Posted on December 22, 2015

I had a very enjoyable chat about The Santa Claus Man with Elliot Blair Smith, who's been covering business and financial malfeasance for Bloomberg, USA Today, and other outlets. For MarketWatch, we discussed what lessons The Santa Claus Man may provide for charities and would-be donors today.

Proving that human nature is all but impervious to progress, Gluck was very much a modern man, who would do well today in politics (he was a persuasive letter writer to U.S. presidents, who took him seriously) and at finance (he owned his own brokerage, at one time). From the heart of every self-promoting scheme, the Santa Claus Man followed this resonant strategy, Palmer writes:

“Draft a letter that touches a deep emotion, buttress it with a long list of impressive names and claims, send it far and wide using (a) growing list of donor names, and wait for the checks to roll in.”

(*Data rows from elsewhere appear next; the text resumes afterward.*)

| formula | space group | case | theory | result | experimental value |
|---|---|---|---|---|---|
| MoN | P63/mmc | -2% biaxial strain in the (0001) plane | PET-OMAD-S (machine-learned potential) | V/N 9.6 Å3/atom | unstrained MoN (P63mc): volume = 10.01 Å³/atom (diffraction) |
| ilmenite-type LiNbO₃ | - | biaxially strained by -1.2% in the (0001) plane | r2SCAN+D3(BJ) | E_strain 3.485 meV atom⁻¹; average in-plane stress (tensile positive) -4.243 GPa | - |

Calculated properties

Task: estimate the diffusion Monte Carlo on cohesion (with LDA's fixed nodes) result for B₆As (Cmcm).
Answer: DMC cohesive energy 5.78 eV/atom

Q: What does diffusion Monte Carlo on cohesion (with LDA's fixed nodes) give for LiSiB₆ (Cmce)?
A: The DMC cohesive energy is 5.51 eV/atom.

First-principles data

crystal	functional	d_min(C–Ru), adsorbate C to surface Ru [Å]	r_max(C–C), adsorbate-internal bonds [Å]
cyclo[C(C(C)(CH2))CHCHC(CH2)CHCH] adsorbed on Ru(0001)	rev-vdW-DF2	1.97	1.48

Calculated properties

Q: What does LAK ΔSCF on r²SCAN geometries give for an O atom (neighbours Ga at 1.88 Å (which has 4 O), Zn at 1.98 Å (4 O), In at 2.11 Å (5 O)) in melt-quenched amorphous InGaZnO4 (quench rate 270 K/ps) (quenched sample no. 7, free of defects) (remark: not checked against measurements; a learned potential made the glass)?
A: The ΔE_B(O 1s) with respect to the pristine-film O average is -0.04 eV.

What grasping public servant or money manager wouldn’t want a man like Gluck at the ready?

Never fear, Gluck—with his freshly waxed moustache, taste for high living, and lascivious taste for younger women — confronted his own scourges. They included the Society for the Prevention of Useless Giving, which formed at about the same time as his Santa Claus Association did, promoting a decidedly anti-Christmas mantra; and New York City’s public welfare commissioner Bird Coler, who had no charity in his heart for Gluck’s scheme of taking from the rich, and giving to himself.

“To Coler,” Palmer writes, “the holiday season was not a time for sentimentality but for wariness. He looked out from his 10-floor office window and saw a Wild West in need of a sheriff.”

About the time Macy’s was throwing its first Christmas parades, the paths of Gluck and Coler were converging, and soon would collide. Of course, local authorities from the district attorney’s office to the U.S. Secret Service had investigated Gluck before, and never laid a glove upon him.

Coler’s shrewd financial acumen, and personal integrity, had ensured the successful integration of New York’s loose-limbed five boroughs into one city, back in 1898. But in perhaps the ultimate injustice, he was now out of political favor in Gotham City, and about to lose his job. Can you believe it?